2017 is widely seen as the first real test for the alternative reinsurance capital space, but while the sector is viewed as being resilient and sophisticated, were 2018 to bring losses of a similar magnitude to this year, the permanence of alternative capital could be tested as well, according to Swiss Re’s Kurt Karl.
In light of what’s most likely to be one of the costliest years on record for global insured natural catastrophe losses, Artemis spoke with reinsurance giant Swiss Re’s Chief Economist, Kurt Karl, to discuss what recent events and the changing re/insurance market dynamics might mean for the insurance-linked securities (ILS) space.
Much like the overall insurance industry loss, the actual impact to the alternative reinsurance, or third-party capital sector from Q3 catastrophe events remains uncertain, with the first industry estimate from A.M. Best suggesting the sub-sector could take as much as $25 billion of the loss bill.
A.M. Best’s estimate is based on an industry-wide loss of $90 billion, and with other total insured loss estimates hovering around the $100 billion mark, it’s being reported that alternative capital could take as much as a quarter, or more of the overall loss.
“We think it’s (alternative capital) fairly resilient, and we’ve always viewed it as being fairly sophisticated,” said Karl.
Whatever the actual impact from recent events on the ILS space turns out to be, Karl explained that it’s “going to be a shock” for some in the space, paying large losses after a relatively painless and profitable experience operating in the insurance and reinsurance risk transfer space.
And while it appears that both investors and sponsors in the space have shown a willingness and ability to pay claims, with reports of people looking to reload to take advantage of the new market dynamics in spite of large losses, Karl explained that another active Atlantic hurricane season in 2018 could really test the longevity of the ILS industry.
“Another loss year in 2018 similar to this year would be a huge shock to alternative capital.
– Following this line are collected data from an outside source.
{"formula": "Lu2 Sb2 Th1 Zr1", "sg": "C2/m, No. 12", "xc": "r2SCAN+rVV10", "formation energy [eV atom⁻¹]": -0.8}
{"formula": "Bi1 Lu1 Rh1", "sg": "F-43m, No. 216", "xc": "r2SCAN+rVV10", "magnetic moment [μ_B/atom]": 0.0}
{"formula": "La3 N4 Th1", "sg": "Pm-3m, No. 221", "xc": "PBE", "ρ [g/cc]": 8.02, "formation energy ΔEcp relative to the most competing phases [meV/atom]": 20, "cohesive energy [eV atom⁻¹]": 6.37, "total DOS at the Fermi energy [per eV per atom]": 0.21}
{"formula": "Cs1 Nb1 S4 Ta1", "sg": "Pmm2, No. 25", "xc": "r²SCAN", "ρ [g/cc]": 5.12, "formation energy ΔEcp relative to the most competing phases [meV/atom]": -14, "cohesive energy [eV atom⁻¹]": 5.29, "total DOS at the Fermi energy [per eV per atom]": 0.35}
{"formula": "Nb1 Si1 Y1", "sg": "P4/nmm, No. 129", "case": "compare: mixture", "xc": "PBE", "V_atom (PBE) [Å³/atom]": 20.84, "energy of formation calculated with the PBE functional [eV atom⁻¹]": -0.655, "max. atomic moment μ_max (PBE) [μB]": 0.18}
{"formula": "L12 YIn3", "xc": "r2SCAN+rVV10", "formation energy [eV atom⁻¹]": -0.5}
{"formula": "Ir/BaZrO3 (BO2 termination, ε = −1.5%, Ti-modified oxide surface)", "xc": "PBEsol slabs in finite fields", "equivalent dead-layer thickness [Å of SiO₂]": 0.506, "capacitor equivalent oxide thickness teq [Å]": 1.97}
{"formula": "NiSi2", "sg": "Fm-3m", "xc": "PBE", "formation energy [eV atom⁻¹]": -0.4, "lab value": "formation enthalpy = -87.7 kJ/mol"}
{"formula": "WS2, doped with 10^20.17 cm⁻³ Nb, grown at 1050 °C with anion share 0.6 and 10^−3.5 bar of hydrogen, annealed at 600 °C", "xc": "Our DFT code (r2SCAN)", "remark": "hydrogen from H2 or its compound with the anion, whichever gives it the lower chemical potential", "log₁₀ of the hole density in cm⁻³": 20.17, "acceptor energy level [eV]": 0.110, "solid solubility as log10(atoms/cm³)": 20.72, "solute supersaturation Δμ [eV]": -0.363}
{"formula": "Cs3 F2 O6 Tl1 V2", "sg": "C2, No. 5", "xc": "r²SCAN", "magnetic moment [μ_B/atom]": 0.0}
{"formula": "GdNi5", "sg": "P6/mmm", "case": "(0001) surface", "xc": "RPBE", "hydrogen adsorption energy calculated with the RPBE functional [eV]": -0.76, "nitrogen adsorption energy calculated with the RPBE functional [eV]": -0.47, "hydrogen adsorption energy minus nitrogen adsorption energy calculated with the RPBE functional [eV]": -0.29}
{"formula": "HfCuSi", "sg": "Pnma", "xc": "r²SCAN", "theoretical bandgap [eV]": 0.0}
{"formula": "Na4V2O7", "sg": "C2", "xc": "r²SCAN", "cell volume per atom [Å³/atom]": 15}
{"formula": "Ag(111)-supported Ag3Pd at a temperature of 40 °C", "xc": "RPBE harmonic vibrations", "ν(M–CO) of atop CO [cm-1]": 404}
{"formula": "Cu3 Li1 S4 Si1", "sg": "Pnma, No. 62", "xc": "r2SCAN+rVV10", "ρ [g/cc]": 4.03, "cohesive energy [eV atom⁻¹]": 4.11}
{"formula": "B2 HfOs", "case": "(211) face", "xc": "r²SCAN", "work function [eV]": 3.6}
{"formula": "Ge1 S4 Zn2", "sg": "I-4, No. 82", "case": "(112) face", "xc": "r2SCAN+rVV10", "semilocal ionisation potential IP = E_vac − EV [eV]": 7.04, "EA (semi-local DFT) [eV]": 4.61}
{"formula": "Ir2 Si2 Zr1", "sg": "P4/nmm, No. 129", "xc": "r²SCAN", "formation energy ΔEcp relative to the most competing phases [meV/atom]": 11, "total DOS at the Fermi energy [per eV per atom]": 0.55}
{"formula": "Bi1 I1 O2 Sr1", "sg": "Cmmm, No. 65", "xc": "r²SCAN", "cell volume per atom [Å³/atom]": 23, "lab value": "Bi1 I1 O2 Sr1 (Cmcm): volume = 22.80 Å³/atom (diffraction)"}
{"formula": "La1 Ni2 Si2", "sg": "I4/mmm, No. 139", "case": "(103) face, no spin", "xc": "r²SCAN", "work function [eV]": 3.6}
{"formula": "TiTeSe4", "sg": "Cmc21", "xc": "optB86b-vdW", "ρ [g/cc]": 5.28, "formation energy ΔEcp relative to the most competing phases [meV/atom]": 8}
{"formula": "GaAs: GaAs with 3 As removed, in charge state −1, structure 86b4dd", "xc": "Our DFT code (PBEsol)", "energy change from the start [eV]": -0.83}
{"formula": "titanium diphosphide", "sg": "Pnma, No. 62", "xc": "r²SCAN", "formation energy [eV atom⁻¹]": -0.9}
{"formula": "Cu2O co-doped with 10^18 cm⁻³ Na and 10^18.5 cm⁻³ S and grown at 1100 °C with an anion share of 0.4", "xc": "VASP (PBEsol)", "acceptor energy level [eV]": 0.145}
{"formula": "AcGaGe", "sg": "I41md", "xc": "PBEsol", "cell volume per atom [Å³/atom]": 25}
{"formula": "uranyl sulfate", "sg": "P-1, No. 2", "xc": "r2SCAN+rVV10", "magnetic moment [μ_B/atom]": 0.0}
{"formula": "Cu1 Ho1 P2", "sg": "P4/nmm, No. 129", "case": "(112) face", "xc": "r²SCAN", "Ead (intact NH3, r2SCAN) [eV]": -1.13}
{"formula": "Nb1 Pd8 Ti1", "sg": "Amm2, No. 38", "case": "(001) face", "xc": "RPBE", "hydrogen adsorption energy calculated with the RPBE functional [eV]": -0.25, "energy of adsorption of OH (GGA-RPBE) [eV]": 0.74, "E_ads(H) − E_ads(OH) (RPBE) [eV]": -0.99}
{"formula": "ScRh3B2", "sg": "P6/mmm", "case": "(11-20) surface", "xc": "r²SCAN", "γ_surf [J/m^2]": 2.0}
{"formula": "GaN: the GaN(10−10) surface with 1 Ga and 4 H added, structure 77c06a", "xc": "r²SCAN", "energy change from the start [eV]": -1.28}
{"formula": "O6 Pb1 Sn1 Ti2", "sg": "R3, No. 146", "xc": "r2SCAN+rVV10", "magnetic moment [μ_B/atom]": 0.0}
{"formula": "Cs1 Cu2 Nb1 Te4", "sg": "Ama2, No. 40", "xc": "HSE06", "theoretical Eg (direct) [eV]": 1.76}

Two years of active catastrophe activity and subsequent large losses and you perhaps don’t know if alternative capital will be there for the third year,” said Karl.
It’s an interesting comment, and while theoretical again brings the permanence of ILS investors and their capital into light, something that has been somewhat of a running theme since ILS really started to gain a foothold in the global reinsurance landscape.
Commentary from ILS market experts and executives over the last couple of months has, generally, highlighted investor willingness and ability to pay claims and also to redeploy at 1/1, alongside new investors looking to enter the re/insurance industry in hope of improved returns that’s driven by the expectation of both the ILS and traditional reinsurers, as well as primary insurers, pushing for rate increases.
Add to this the fact that the large majority of ILS capital comes from pension funds, which invest a very small, typically 1% – 2% of their overall invested capital into the space mainly for diversification and low correlation benefits, and there doesn’t appear to be a situation where investors are going to leave the space and look at other alternative asset classes.
However, and as highlighted by Karl, another year of $100 billion insured losses that sees alternative capital take a fairly sizeable share, could diminish the attractiveness of re/insurance business in 2019, especially in the property catastrophe space, and even more so for peak perils, such as U.S. wind.
Were 2018 to be another significant loss year for the ILS space, in terms of natural catastrophes, the expansion of alternative capital into other perils, such as non-nat cat exposures and other regions, such as parts of emerging Asia, for example, would serve to both support increased insurance penetration across the globe and also provide ILS players with opportunities outside of the competitive and challenging U.S. property cat space.
Absent another year of $100 billion or so of catastrophe losses, and Karl expects more of the same for alternative reinsurance capital in 2018, and noted an expectation of greater interest in retrocessional capacity and collateralised reinsurance.
“The supply should be there, and hopefully demand is there more for prices to increase,” said Karl.
Overall, Karl predicted “a very interesting year ahead” for the global P&C industry.